If I do get the urge, it’d be to Incheon and Hawaiian will stop flying there next month. Hawaiian is disappearing for me.
American Airlines flagship still has seatback entertainment. I’m also able to use my earbuds to watch a movie. I still would be happy watching it off my iPhone than watching it on those old screens that they used to pull down between the aisles and gave you those horrible plastic earplugs that plugged into your armchair with two wobbly knobs.

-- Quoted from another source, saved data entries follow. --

Compound; Space group; Method; Remark; Result
BiOCl monolayer/AuIn₂(111) interface; -; ML-r2SCAN+rVV10; -; unrelaxed work of separation 0.27 J/m²
trigonal Mo₂VSe₂S₄; No. 156; ML-HSE06; -; electronic permittivity 12.4
amorphous Y52Si48 oxynitride with 38% N; -; an ML model of a learned potential; -; density 4.21 g/cm³
BaGe on a Ge(110) substrate; -; ML-r2SCAN with HSE06 band edges; this method failed a lab check; electron barrier 0.64 eV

Properties predicted by machine learning for known or invented materials

MnRh3Hf2 intermetallic (P-3m1); ML-DFT-r2SCAN; intraband plasma frequency: 3.75 eV
Mg2Mn4GaCu2 (R3m); ML-DFT-r2SCAN; enthalpy of formation: -0.04 eV per atom
gallium vanadate (GaVO4) (P2/c), point defect Li_i; ML-DD-RSH-CAM (remark: further charges may be stable); transition level ε(+/0) measured from the VBM: 2.57 eV
BeCo in contact with 4H-SiC(000-1); ML-DFT-r2SCAN; interfacial energy: 1.13 J m⁻²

I don’t miss the seatback screens. I either use my iPhone, an old junker iPad, or my laptop (all depends on the power plugs, or not, on the particular aircraft). On Sunday, I just flew a Hawaiian A330 from the Mainland and used my iPhone to stream my YouTube TV subscription so I could watch NFL and MLB games. The fact that Hawaiian has fast Starlink internet is a game changer for me. Love it.
Aloha BOH. I personally rely on seatback screens. My phone is too small to watch a movie, and bringing a separate, larger personal device is very inconvenient. Our trips from the east coast are long so we travel as light as possible. One more electronic device added to our carry on bag or personal item is a no go for me. Mahalo for keeping us informed.

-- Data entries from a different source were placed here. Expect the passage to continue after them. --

ML estimates for possibly hypothetical materials (not first-principles results):

[ML-HSE06] Cl6CoSc (C2, no. 5): estimated E_g = 3.15 eV
[ML-r²SCAN] Al, dilute solid solution of silicon: heat of solution with respect to the pure elemental solute = 0.66 eV
[ML-r2SCAN+rVV10] SrZn2P2(0001) [P-3m1] with a Rh(111) [Fm-3m] overlayer (remark: this method failed a lab check): W_sep = 2.51 J m-2
[ML-HSE06] Ac2H3Sb (C2/m, no. 12): estimated E_g = 1.36 eV
[ML-HSE06] TaO(PO4) (F-43m): electronic dielectric constant = 3.17
[ML-r²SCAN] F5HgOV (Pbcm, no. 57): electronic dielectric constant = 2.95
[ML-r²SCAN] YCoZn2 (Cmcm): formation energy = -0.23 eV/atom
[ML-HSE06] Ba4CuPd (P2/m, no. 10): estimated E_g = 0.00 eV
[ML-r²SCAN] CuIn2N5Si2(100) surface (Pbcn, no. 60): IP = 4.66 eV
[ML-DD-RSH-CAM] Si (P63/mmc), B on Si's site (remark: further charges may be stable): acceptor level (-/0) above E_v = 0.02 eV
[ML-HSE06 + SOC] interface of AlAs with Ga0.5In0.5As, (001) orientation, at the in-plane lattice constant of GaAs (remark: this method failed a lab check): valence band offset (AlAs relative to In0.5Ga0.5As) = -0.75 eV
[ML-r²SCAN] Ba2Cs2OTe2 (I4/mmm, no. 139): bulk modulus B = 21.7 GPa
[ML-r²SCAN] Ag3BaF12(10-14) surface (R-3c, no. 167): workfunction = 7.14 eV
[ML-r2SCAN+rVV10] Th6Zr2Al3Fe9Sn8 (P-43m): formation energy = -0.31 eV/atom
[ML-RPBE] B2Ta(10-11) surface (P6/mmm, no. 191): energy of hydrogen adsorption with the revised Perdew–Burke–Ernzerhof (RPBE) functional = -0.01 eV
[ML-r²SCAN] GaMg2Pt3(20-25) surface (R-3m, no. 166): workfunction = 4.19 eV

I agree about a small phone. We have I-phone 16e s, the smallest model.
Not going to lug around big phones, or I-pads just for travel entertainment.
Many years ago, I traveled all the way around the world with only a carry-on backpack. Screens were on every flight then.
We only take full-sized suitcases when we are going on a cruise, and I expect airlines to provide seatback screens in exchange for my money.
My first choice is Hawaiian, but I am becoming flexible, and not as anxious to travel as I used to be. Living in Maui makes traveling less important.
Aloha,
I guess I will be flying United and Delta. I hate having to deal with tech when I go on vacation. My husband is not tech savvy and so cannot have any entertainment except reading. I love the back seat screens, so much easier for older folks and parents with children. A six hour flight feels eternal when I have to look at a tiny screen the whole way. Kudos to United and Delta for knowing what their customers want. We are not all tech wizards, nor do we want to be.
Mahalo
I just flew on an A321, it was my first time, and missed the map and the screen so much. I agree with United and Delta, it way improves the experience except on super short hops which Hawaii is not.
We enjoyed the seatback screens going to New Zealand and back from Australia. Also, from Denver to Maui (A-330). Most of my recent flights have been to the West Coast: Portland; Seattle; San Francisco; Los Angeles and Las Vegas.
I appreciate the Starlink Internet but miss the seatback screens. The Only reason I haven’t started flying with another airline is because I can still fly directly to and from Maui without a stopover. If another airline begins offering direct flights, then for us, it will come down to who has a screen.
Interesting take. It really shows how small tech decisions tell a bigger story about different airlines priorities. Comfort or cost?
As a parent, the screen is one of the main reasons my kids survive the flight from Seattle to Honolulu. Please keep them!
If the Wi-Fi is solid and free, I don’t need the screen so much. My own tablet has what I want so I come prepared. If there’s a nice IFE however, I’ll gladly take it. Clearly the two big boys are thinking the same way. Alaska we don’t know.
Not surprised Alaska wants to standardize everything. But for 10 hours over the ocean, I’d rather not babysit my phone battery. Hope they don’t go that way.
Aloha~. Did I miss something, has a carrier announced that they’re pulling their seat back entertainment systems. Seems that it’s the status quo so I’m not sure how Hawaiian travelers are losing in flight entertainment. My opinion, if you have either high-speed Wi-Fi or seat back entertainment systems it’s a good flight!